Regardless of whether your spouse has an established career, he or she can help or hinder your job search. On the one hand, a strong and fulfilling marriage can be your Rock of Gibraltar in the face of uncertainty about your future. On the other hand, announcing plans to relocate and change jobs without consulting your spouse can cause resentment, and the last thing you need while looking for a job is a negative spouse. An angry spouse can be rude to prospective employers, and your spouse's negativity can be communicated to your children, so then you are really outnumbered. No one likes surprises, so tell your family about your intentions before the moving van arrives at the front door. Here in the South, we have an old saying, "If Mama's not happy, nobody's happy." It's folksy, yet true.

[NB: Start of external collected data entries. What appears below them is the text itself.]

Simulation summary

Within GGA-PBEsol, ordered Cd0.2Mg0.8Se0.2Te0.8 (space group Imm2) is found to have a softest optical mode frequency at q = 0 (negative if unstable) of 33.74 cm^-1. Within MACE-MPA-0 (machine-learned potential), Al3 As1 B1 P3 (space group P3m1) is found to have a softest optical mode frequency at q = 0 (negative if unstable) of 66.07 cm^-1.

Calculated properties

compound  system  theory  remark  result
a-SiO₂ with an OH site density of 4.1 sites/nm²  reaction O-H* + HfCpCl3 → O-HfCl3* + CpH (HfCpCl3 = trichloro(cyclopentadienyl)hafnium), 1.45 nm² supercell  HSE06-D3(BJ)//r2SCAN+rVV10  r2SCAN+rVV10 missed its lab check on barriers; one patch of a glass that a learned potential made; the adsorbed and transition states count from slightly different forms of the surface; the reference surface relaxed to a lower form; the slab has a lower form  energy barrier with respect to the adsorbed state 1.19 eV
H-terminated Si(111) (one H per surface Si atom)  etch step (*Si)3Si• + NF3(g) → (*Si)3SiF + NF2(g) (the dangling bond taking F from NF3), 1.15 nm² surface cell  HSE06-D3(BJ)//r2SCAN+rVV10 with a ωB97M-V cluster correction  r2SCAN+rVV10 missed its lab check on barriers; semilocal DFT tends to lower or remove radicals' barriers  reaction barrier measured from the adsorbed initial state 0.36 eV; saddle-point energy relative to the separated-reactant asymptote 0.24 eV; reverse barrier from the adsorbed products 3.67 eV; overall energy barrier (largest increase from any state to a subsequent one, including desorption) 0.36 eV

DFT results

## γ-germanium nitride, neutral Va_{N} center, in the nitrogen-rich limit, using a cell of 28 atoms
DFT-PBE results
remark: doubtful: it includes the strain energy of another functional's geometry
E_form: 2.05 eV

## In6AsSb5 (P3m1)
DFT (r2SCAN) results
lattice constant a: 4.588 Å
cell length c: 22.46 Å

## zinc-blende ZnS
RPBE results
calculated smallest valence-to-conduction band gap at the same k-point: 2.169 eV
expt.: band gap 3.84 eV (β, zincblende)

## SrAs2O6 (P-31m), (11-20) surface, 9.8 Å film
MACE-MPA-0 (machine-learned potential) results
surface energy: 0.80 J/m^2

## MnFeNi (P3m1), (11-20) face, d_slab = 6.1 Å
DFT-PBEsol results
remark: doubtful
average nearest-neighbor distance: 2.287 Å
vertical distance between the film's topmost and bottommost nuclei: 4.724 Å
minimum atomic pair distance r_min: 2.238 Å

## SbTaO4 (Pc)
DFT-PBEsol results
electron effective mass: 1.39 m_e

## A15 Nb3Si (Pm-3n), neutral Va_{Si} center, in the niobium-rich limit, using a cell of 32 atoms
DFT-PBE results
E_form: 3.11 eV

## Ir4Mn3Al (Im-3m), Si_{Mn} center, substituted fraction x = 1/12
DFT (r2SCAN) results
remark: doubtful: it includes the strain energy of another functional's geometry
substitution energy E_sub: -0.94 eV

## Ga2NAs (R3m), (11-20) face, d_slab = 5.4 Å
DFT (LDA) results
VBM depth below vacuum: 5.06 eV

## α-cristobalite silica (P43212), neutral H_{i} center, in the silicon-rich limit, using a cell of 24 atoms
DFT-PBE results
remark: doubtful: it includes the strain energy of another functional's geometry
E_form: 2.81 eV

## PtSTe (P3m1), (11-20) face, d_slab = 5.8 Å
DFT-PBE results
surface energy: 0.70 J/m^2

## FeCoPtNi (Pm)
DFT-PBEsol results
formation energy: -0.05 eV/atom

## CNH6F (R3m), sheet, 3 layers
PET-OMat-S+D3(BJ) (machine-learned potential) results
cleaving energy: 0.35 J/m^2

## Si3GeO8 (P2)
DFT (r2SCAN) results
mh* (harmonic average over directions): 1.060 m_e
ΔH_mix relative to GeO2 (Pbcn) and SiO2 (Pbcn): 13.84 meV/atom

## Ge3Si3N8 (P-6), neutral Ge_{Si} center, relative to the pure elements, supercell of 28 atoms
DFT-PBEsol results
E_form: 2.49 eV

## Ta2O5 (Cmmm), (010) surface, 6.5 Å film
r2SCAN+D3(BJ)-ATM results
VBM depth below vacuum: 5.90 eV

## fluorite-type cobalt disilicide, (111) face, d_slab = 12.4 Å
DFT (r2SCAN) results
work function: 5.17 eV
expt.: CoSi2 (Fm-3m): work function 4.55 eV (polycrystal)

## MgSc2Ga2 (P4/mbm), (100) face, d_slab = 3.6 Å
r2SCAN+rVV10 results
remark: doubtful: it includes the strain energy of another functional's geometry
surface energy: 1.65 J/m^2

## IGZO (R3m), H_{O} center (next to 3 In and 1 Zn), substituted fraction x = 1/16
r2SCAN+D3(BJ)-ATM results
substitution energy E_sub: 5.12 eV

## rock-salt strontium selenide (Fm-3m), (110) face, d_slab = 8.8 Å
LAK results
CBM depth below vacuum: 2.06 eV
expt.: SrSe (Fm-3m): electron affinity 1.77 eV (temperature dependence of conductivity and thermionic emission)

## CdZn3S3Te (P3m1), Cl substituting for Te, 1 in 4
DFT-PBEsol results
substitution energy E_sub: 0.07 eV

## face-centered cubic titanium, (110) face, d_slab = 10.0 Å
DFT-PBE results
average DOS within approximately ±0.2 eV of the Fermi level: 1.617 states/eV per atom

## barium tetrafluorostannate (P4/nmm), free-standing 2D crystal, 1 layer thick
HSE06@PBE results
calculated smallest valence-to-conduction band gap at the same k-point: 5.567 eV

## molybdenum mononitride (P63/mmc)
DFT (LDA) results
average DOS within approximately ±0.2 eV of the Fermi level: 0.395 states/eV per atom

Computed values

According to r2SCAN+rVV10, a slab model of the orthorhombic Pca21 HfO2 (111) surface (free-standing, 5 cation layers) (polar c axis, coverage of 1 NH3 per 45 Å² on each face) (remark: not checked against measurements) has a mean cation Bader charge in cation layer 1 (counted from the polarization's positive face) of 2.63 e, a mean cation Bader charge in cation layer 2 (counted from the polarization's positive face) of 2.66 e, a mean cation Bader charge in cation layer 3 (counted from the polarization's positive face) of 2.66 e, a mean cation Bader charge in cation layer 4 (counted from the polarization's positive face) of 2.67 e and a mean cation Bader charge in cation layer 5 (counted from the polarization's positive face) of 2.64 e.
At the r2SCAN+rVV10 level, a freestanding Hf0.5Zr0.5O2 membrane with (001) faces and 6 cation layers, derived from the monoclinic P21/c polymorph (Hf and Zr ordered on alternate planes, bare slab biaxially strained by -3%) (remark: not checked against measurements) shows a mean cation Bader charge in cation layer 1 (counted from the face with the higher vacuum level) of 2.59 e, a mean cation Bader charge in cation layer 2 (counted from the face with the higher vacuum level) of 2.65 e, a mean cation Bader charge in cation layer 3 (counted from the face with the higher vacuum level) of 2.65 e, a mean cation Bader charge in cation layer 4 (counted from the face with the higher vacuum level) of 2.65 e, a mean cation Bader charge in cation layer 5 (counted from the face with the higher vacuum level) of 2.65 e and a mean cation Bader charge in cation layer 6 (counted from the face with the higher vacuum level) of 2.58 e.
At the r2SCAN+rVV10 level, a free-standing (001) film of 4 cation layers cut from tetragonal (P42/nmc) ZrO2 (indexed on a 3.6 × 3.6 × 5.2 Å cell, bare) (remark: not checked against measurements) shows a mean cation Bader charge in cation layer 1 (counted from the surface, mean of both faces) of 2.60 e and a mean cation Bader charge in cation layer 2 (counted from the surface, mean of both faces) of 2.67 e.
According to r2SCAN+rVV10, free-standing Al2O3(100) (θ parent phase, C2/m, thickness of 6 cation layers) (indices based on a 11.8 × 2.9 × 5.6 Å unit cell, 2×1 supercell, coverage of 2 HCl per 33 Å² on each side) (remark: not checked against measurements) has a mean cation Bader charge in cation layer 1 (counted from the surface, mean of both faces) of 2.50 e, a mean cation Bader charge in cation layer 2 (counted from the surface, mean of both faces) of 2.50 e and a mean cation Bader charge in cation layer 3 (counted from the surface, mean of both faces) of 2.50 e.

First-principles data

| formula | symmetry | method | result |
|---|---|---|---|
| defect chalcopyrite HgAl2Se4 | I-4 | r2SCAN+rVV10 | G-modulus 22 GPa; Young's modulus (Y) 55 GPa |
| Nb$_{8}$Ga$_{7}$ScO$_{32}$ | #8 | r2SCANh | computed E$_{g}$^SOC 4.89 eV; theoretical density 4.95 g cm⁻³; decomposition energy ΔE$_{d}$ (compound minus competing phases) 8 meV per atom |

## hexagonal LaAl3Ge2 in P6_3/mmc, no. 194
HSE06 results
remark: doubtful
near-Fermi-level density of states (DOS, window half-width ≈ 0.4 eV): 0.372 states/eV per atom

## monoclinic Sc2Pd5Au5 in C2/m, no. 12
HSE12s results
near-Fermi-level density of states (DOS, window half-width ≈ 0.4 eV): 0.248 states/eV per atom

## Fe4PtPd in F-43m, Au substituting for Fe, 6.25% Au
r²SCAN results
near-Fermi-level density of states (DOS, window half-width ≈ 0.4 eV): 0.499 states/eV per atom
spin polarisation of the electronic states near the Fermi level: -48.56 %
total magnetization of the cell: 45.01 μ_B
largest local magnetic moment (spin contribution): 2.991 μ_B

## LaFeAl11 in P-1
SCAN results
near-Fermi-level density of states (DOS, window half-width ≈ 0.4 eV): 0.439 states/eV per atom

Calculated properties

SiO2 (P6322) (-0.8% uniaxial strain along [0001]) was studied in PET-OMat-S (machine-learned potential), where its volume equals 16.2 Å³/atom. In the lab, unstrained SiO2 (P3221) shows a volume of 12.58 Å³/atom (298 K, diffraction).
ZrMoGaC (P3m1) was studied in GGA-PBEsol, where its volume equals 14.6 Å³/atom.
Within r²SCAN, Li3N (Cmcm) is found to have a volume of 8.4 Å³/atom. Experimentally, Li3N (P6/mmm) has a volume of 11.36 Å³/atom (diffraction).
Within GGA-PBEsol, BaSrLaFeO6 (F-43m) (remark: not the ground state) is found to have a volume of 14.2 Å³/atom.
Within r²SCAN, ZnAl2GeN4 (I-42m) is found to have a volume of 10.9 Å³/atom.
Within r²SCAN, stannite SnCdCu2S4 (I-42m) (-1% uniaxial strain along [110]) is found to have a volume of 21.1 Å³/atom.
Within HSE06+D3, C12H14N2O2Te4 (P21/c) is found to have a volume of 13.3 Å³/atom.
Within HSE, AuCuZn2 (Pmmn) (-0.8% biaxial strain in the (001) plane) is found to have a volume of 14.4 Å³/atom. Measurements on unstrained AuCuZn2 (Fm-3m) find a volume of 14.38 Å³/atom (diffraction).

DFT results

## Ca4Zn3Cu3Al2 (Pm)
hybrid DFT (HSE06) results
remark: doubtful
energy of mixing from Ca2Zn3Al and Ca2Cu3Al in the P63/mmc structure: -1.202 meV/atom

Have I made my point? Well, a little diplomacy and preparation goes a long way. If you are committed to moving for your career, you need to let your spouse know that long before it becomes an issue. Once you decide to pursue another job, be sensitive to the other person's feelings and needs. If you are close to accepting an offer, make a site visit with your spouse. Instead of focusing on your prospective job, spend the time researching the factors that contribute to your spouse's well being: for example, schools, types of neighborhoods, and proximity to other metropolitan areas. Possible references include the business directory, university guide, and the local chamber of commerce. It makes sense to find out as much as you can about the new community. Your enthusiasm will spread to the other person, and in turn, your children.
As the skilled labor shortage that experts predict for the 1990s appears, your job seeking spouse may get some help from your new employer. According to Lucia Gilbert, a psychologist who has researched two career families for the past 15 years, 75 large American corporations provide a new benefit relocation aid for the spouse. She qualifies this promising trend by noting that the assistance tends to be informal and limited for example, paying employment agency fees but it is something you can ask about during the serious negotiation stage. Even more promising for the two career couple is the new trend in higher education, which may or may not spill over into health care administration. In certain cases, highly sought after faculty members can make their recruitment contingent upon the hiring institution finding work for the spouse. Although the competitiveness of the health care employment field makes that kind of scenario unlikely, employers are responding to the concerns of the dual career marriage and the ever expanding effect of women in the workplace.
But what practical assistance can you offer your spouse to expedite finding a comparable position in the new location? Even in the somewhat conservative world of health care administration, you can network on your spouse's behalf. The board members are active in the professional and cultural life of your new community, and they are a logical source of contacts. By talking about your spouse's professional interests in this way, you demonstrate your commitment to his or her work.
Now let's say that you and your family have discussed the possibility of changing jobs, and all have agreed that it is time to make the move. In fact, because you have lobbied for this move, your spouse and children may actually be excited about the move and eager to make it happen. If your spouse can take your calls at home, you know you have a reliable person backing you up. Involve your children, too. Stress to them how important good phone manners and clear messages are. You are all working toward a common goal.